Look through the material that follows and show every line with the string "imaginary".

(Information begins)

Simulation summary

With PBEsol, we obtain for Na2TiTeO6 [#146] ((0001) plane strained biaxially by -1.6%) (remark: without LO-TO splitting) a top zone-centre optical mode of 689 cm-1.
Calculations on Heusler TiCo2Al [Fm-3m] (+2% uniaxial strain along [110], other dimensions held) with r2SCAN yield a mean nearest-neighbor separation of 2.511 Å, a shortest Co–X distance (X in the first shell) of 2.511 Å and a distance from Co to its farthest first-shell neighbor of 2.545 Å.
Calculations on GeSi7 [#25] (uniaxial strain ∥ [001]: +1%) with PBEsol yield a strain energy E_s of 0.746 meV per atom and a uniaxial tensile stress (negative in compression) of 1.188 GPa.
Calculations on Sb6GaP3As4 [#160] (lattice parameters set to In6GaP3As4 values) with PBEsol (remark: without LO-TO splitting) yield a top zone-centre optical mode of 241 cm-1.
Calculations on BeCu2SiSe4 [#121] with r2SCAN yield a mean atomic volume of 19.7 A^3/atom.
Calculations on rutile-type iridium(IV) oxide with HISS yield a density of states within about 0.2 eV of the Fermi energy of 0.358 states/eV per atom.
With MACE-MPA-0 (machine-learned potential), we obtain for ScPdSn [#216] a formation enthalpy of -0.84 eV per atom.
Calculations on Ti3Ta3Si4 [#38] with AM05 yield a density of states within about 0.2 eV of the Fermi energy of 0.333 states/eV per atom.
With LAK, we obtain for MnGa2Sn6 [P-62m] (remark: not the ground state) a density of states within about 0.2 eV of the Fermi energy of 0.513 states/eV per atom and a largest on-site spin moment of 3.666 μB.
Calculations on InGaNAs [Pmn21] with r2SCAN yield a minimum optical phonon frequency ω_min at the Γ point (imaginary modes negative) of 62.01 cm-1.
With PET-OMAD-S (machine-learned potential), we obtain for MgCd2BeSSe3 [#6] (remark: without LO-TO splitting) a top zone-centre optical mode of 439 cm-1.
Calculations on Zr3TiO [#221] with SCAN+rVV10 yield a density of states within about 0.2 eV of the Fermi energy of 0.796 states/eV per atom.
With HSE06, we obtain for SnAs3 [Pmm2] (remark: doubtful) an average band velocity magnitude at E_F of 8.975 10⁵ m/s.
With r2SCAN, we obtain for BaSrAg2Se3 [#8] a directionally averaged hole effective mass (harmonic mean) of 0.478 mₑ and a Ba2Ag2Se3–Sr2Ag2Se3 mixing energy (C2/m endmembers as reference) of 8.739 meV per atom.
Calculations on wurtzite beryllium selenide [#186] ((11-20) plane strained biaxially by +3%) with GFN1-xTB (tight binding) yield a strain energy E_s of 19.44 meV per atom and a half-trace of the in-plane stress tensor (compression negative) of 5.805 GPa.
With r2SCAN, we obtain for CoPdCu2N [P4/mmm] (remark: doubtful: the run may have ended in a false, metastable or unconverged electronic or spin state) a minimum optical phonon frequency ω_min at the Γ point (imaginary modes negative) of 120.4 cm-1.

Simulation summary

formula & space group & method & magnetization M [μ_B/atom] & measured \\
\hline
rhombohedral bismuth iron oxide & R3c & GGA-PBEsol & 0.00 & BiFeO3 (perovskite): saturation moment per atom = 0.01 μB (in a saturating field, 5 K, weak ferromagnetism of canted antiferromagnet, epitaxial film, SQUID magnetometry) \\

(Information ends)
(Information begins)

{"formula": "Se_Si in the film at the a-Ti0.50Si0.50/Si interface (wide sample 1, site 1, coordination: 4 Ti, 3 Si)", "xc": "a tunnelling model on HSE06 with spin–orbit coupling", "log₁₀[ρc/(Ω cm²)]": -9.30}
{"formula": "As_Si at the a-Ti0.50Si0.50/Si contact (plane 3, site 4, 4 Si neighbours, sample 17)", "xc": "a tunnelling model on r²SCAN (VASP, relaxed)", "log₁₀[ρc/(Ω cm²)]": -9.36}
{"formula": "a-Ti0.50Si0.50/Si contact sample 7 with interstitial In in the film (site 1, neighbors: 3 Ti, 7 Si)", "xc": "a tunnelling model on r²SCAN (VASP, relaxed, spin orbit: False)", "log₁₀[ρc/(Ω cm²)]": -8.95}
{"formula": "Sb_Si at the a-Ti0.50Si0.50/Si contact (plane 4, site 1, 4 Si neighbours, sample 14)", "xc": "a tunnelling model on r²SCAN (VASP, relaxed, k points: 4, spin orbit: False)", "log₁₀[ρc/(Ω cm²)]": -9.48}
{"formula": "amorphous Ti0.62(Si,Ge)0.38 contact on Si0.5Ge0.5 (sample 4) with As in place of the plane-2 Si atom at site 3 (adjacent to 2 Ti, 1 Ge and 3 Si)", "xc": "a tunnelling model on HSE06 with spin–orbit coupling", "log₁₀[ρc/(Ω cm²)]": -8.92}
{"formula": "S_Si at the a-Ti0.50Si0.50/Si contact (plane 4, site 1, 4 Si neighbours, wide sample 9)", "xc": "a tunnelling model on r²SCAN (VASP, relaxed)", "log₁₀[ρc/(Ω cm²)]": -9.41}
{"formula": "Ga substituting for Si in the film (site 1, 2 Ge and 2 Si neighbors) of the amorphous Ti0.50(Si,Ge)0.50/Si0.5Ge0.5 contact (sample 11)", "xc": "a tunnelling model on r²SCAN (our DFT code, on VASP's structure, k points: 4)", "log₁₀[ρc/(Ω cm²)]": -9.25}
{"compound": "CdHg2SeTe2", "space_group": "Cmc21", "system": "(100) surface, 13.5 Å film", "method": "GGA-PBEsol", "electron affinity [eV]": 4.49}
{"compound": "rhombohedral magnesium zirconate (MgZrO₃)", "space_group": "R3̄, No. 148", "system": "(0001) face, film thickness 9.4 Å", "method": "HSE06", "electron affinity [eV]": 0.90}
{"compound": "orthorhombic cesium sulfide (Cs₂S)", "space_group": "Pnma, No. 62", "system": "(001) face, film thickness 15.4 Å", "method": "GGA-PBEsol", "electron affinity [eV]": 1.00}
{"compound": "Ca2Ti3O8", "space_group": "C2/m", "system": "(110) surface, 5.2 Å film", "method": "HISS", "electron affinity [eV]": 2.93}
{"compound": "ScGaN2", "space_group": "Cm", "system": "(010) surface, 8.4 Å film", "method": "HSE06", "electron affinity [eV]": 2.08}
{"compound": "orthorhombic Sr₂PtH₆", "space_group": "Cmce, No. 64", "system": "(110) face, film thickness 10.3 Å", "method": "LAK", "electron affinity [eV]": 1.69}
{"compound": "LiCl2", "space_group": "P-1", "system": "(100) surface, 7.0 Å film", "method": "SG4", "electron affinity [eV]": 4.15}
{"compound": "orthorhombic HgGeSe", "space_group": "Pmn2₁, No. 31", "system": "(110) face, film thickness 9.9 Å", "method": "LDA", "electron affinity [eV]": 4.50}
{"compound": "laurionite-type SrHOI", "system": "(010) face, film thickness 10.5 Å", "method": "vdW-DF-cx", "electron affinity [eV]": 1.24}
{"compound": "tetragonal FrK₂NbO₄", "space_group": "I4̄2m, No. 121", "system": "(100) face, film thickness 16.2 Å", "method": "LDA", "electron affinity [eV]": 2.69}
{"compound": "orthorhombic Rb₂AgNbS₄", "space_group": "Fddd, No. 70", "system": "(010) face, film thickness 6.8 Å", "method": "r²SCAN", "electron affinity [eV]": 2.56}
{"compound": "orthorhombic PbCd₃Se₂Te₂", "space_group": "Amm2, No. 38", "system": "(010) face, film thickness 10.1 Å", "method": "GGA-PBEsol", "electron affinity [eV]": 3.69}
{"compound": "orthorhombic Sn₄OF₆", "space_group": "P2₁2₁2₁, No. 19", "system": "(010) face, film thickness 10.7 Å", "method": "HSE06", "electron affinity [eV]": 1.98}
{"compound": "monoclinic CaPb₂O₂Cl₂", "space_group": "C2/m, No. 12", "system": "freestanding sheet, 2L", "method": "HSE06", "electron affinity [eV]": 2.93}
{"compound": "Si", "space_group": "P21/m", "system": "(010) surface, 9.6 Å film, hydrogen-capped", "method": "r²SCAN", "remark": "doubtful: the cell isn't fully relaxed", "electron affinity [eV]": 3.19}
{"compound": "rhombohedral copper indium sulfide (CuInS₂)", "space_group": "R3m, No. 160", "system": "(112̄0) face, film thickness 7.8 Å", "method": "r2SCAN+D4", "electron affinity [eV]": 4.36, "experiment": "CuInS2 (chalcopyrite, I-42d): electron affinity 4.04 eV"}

(Information ends)
(Information begins)

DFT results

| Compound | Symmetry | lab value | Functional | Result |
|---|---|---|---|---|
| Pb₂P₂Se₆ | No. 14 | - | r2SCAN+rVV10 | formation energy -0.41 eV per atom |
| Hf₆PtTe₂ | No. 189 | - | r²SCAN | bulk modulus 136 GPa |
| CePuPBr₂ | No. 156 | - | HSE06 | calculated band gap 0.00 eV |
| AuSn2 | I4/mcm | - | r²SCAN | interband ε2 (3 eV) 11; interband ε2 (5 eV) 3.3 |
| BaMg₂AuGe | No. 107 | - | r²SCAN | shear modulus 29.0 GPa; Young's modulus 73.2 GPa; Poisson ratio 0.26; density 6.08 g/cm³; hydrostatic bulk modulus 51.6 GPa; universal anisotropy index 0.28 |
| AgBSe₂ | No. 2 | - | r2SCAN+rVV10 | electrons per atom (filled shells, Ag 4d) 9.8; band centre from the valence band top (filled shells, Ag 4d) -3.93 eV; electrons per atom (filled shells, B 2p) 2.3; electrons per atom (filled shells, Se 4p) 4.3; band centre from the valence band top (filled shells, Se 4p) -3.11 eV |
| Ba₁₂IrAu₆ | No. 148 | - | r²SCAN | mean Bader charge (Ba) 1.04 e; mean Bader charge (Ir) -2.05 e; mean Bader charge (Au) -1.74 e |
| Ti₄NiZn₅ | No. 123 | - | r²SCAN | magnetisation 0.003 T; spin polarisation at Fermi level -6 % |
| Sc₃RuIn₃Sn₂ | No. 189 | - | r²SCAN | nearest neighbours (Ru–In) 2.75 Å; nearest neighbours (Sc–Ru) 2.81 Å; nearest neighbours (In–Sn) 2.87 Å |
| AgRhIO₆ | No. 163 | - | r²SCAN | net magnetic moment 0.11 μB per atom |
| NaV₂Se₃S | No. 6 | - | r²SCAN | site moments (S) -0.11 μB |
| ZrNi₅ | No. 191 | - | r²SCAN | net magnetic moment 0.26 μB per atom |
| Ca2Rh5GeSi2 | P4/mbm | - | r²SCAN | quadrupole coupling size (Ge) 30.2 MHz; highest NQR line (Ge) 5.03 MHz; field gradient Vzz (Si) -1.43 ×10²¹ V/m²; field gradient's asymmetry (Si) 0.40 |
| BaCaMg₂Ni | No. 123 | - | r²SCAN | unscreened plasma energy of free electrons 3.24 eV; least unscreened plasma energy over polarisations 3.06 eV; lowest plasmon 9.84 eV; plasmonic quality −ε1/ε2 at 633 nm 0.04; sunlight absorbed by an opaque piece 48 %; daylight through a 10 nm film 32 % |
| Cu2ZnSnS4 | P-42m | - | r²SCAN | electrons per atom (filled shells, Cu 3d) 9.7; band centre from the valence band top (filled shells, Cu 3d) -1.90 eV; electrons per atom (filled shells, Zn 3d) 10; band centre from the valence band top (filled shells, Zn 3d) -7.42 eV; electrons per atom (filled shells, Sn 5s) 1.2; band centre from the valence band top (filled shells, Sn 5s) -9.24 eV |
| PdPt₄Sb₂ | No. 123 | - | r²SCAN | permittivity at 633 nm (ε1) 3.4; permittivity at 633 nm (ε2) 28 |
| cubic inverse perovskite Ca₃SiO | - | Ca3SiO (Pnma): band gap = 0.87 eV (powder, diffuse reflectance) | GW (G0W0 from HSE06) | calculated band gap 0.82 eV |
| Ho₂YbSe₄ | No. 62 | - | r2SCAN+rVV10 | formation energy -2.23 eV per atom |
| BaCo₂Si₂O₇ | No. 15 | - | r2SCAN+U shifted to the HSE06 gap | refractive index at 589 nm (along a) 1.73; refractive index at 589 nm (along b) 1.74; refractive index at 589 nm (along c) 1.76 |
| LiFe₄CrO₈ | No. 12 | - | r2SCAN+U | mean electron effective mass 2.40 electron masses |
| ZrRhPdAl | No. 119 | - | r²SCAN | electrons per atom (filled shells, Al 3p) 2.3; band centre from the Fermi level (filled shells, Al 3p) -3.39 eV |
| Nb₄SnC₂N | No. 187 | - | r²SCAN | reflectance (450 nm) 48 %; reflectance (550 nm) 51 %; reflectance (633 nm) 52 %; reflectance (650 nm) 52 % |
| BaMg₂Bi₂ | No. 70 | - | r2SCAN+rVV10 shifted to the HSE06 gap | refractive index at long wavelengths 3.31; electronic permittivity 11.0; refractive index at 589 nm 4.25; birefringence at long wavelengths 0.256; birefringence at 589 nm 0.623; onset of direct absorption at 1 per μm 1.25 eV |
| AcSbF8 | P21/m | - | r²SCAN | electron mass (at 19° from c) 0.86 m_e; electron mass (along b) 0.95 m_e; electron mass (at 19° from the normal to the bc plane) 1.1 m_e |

(Information ends)

• Solution below
Calculations on InGaNAs [Pmn21] with r2SCAN yield a minimum optical phonon frequency ω_min at the Γ point (imaginary modes negative) of 62.01 cm-1.
With r2SCAN, we obtain for CoPdCu2N [P4/mmm] (remark: doubtful: the run may have ended in a false, metastable or unconverged electronic or spin state) a minimum optical phonon frequency ω_min at the Γ point (imaginary modes negative) of 120.4 cm-1.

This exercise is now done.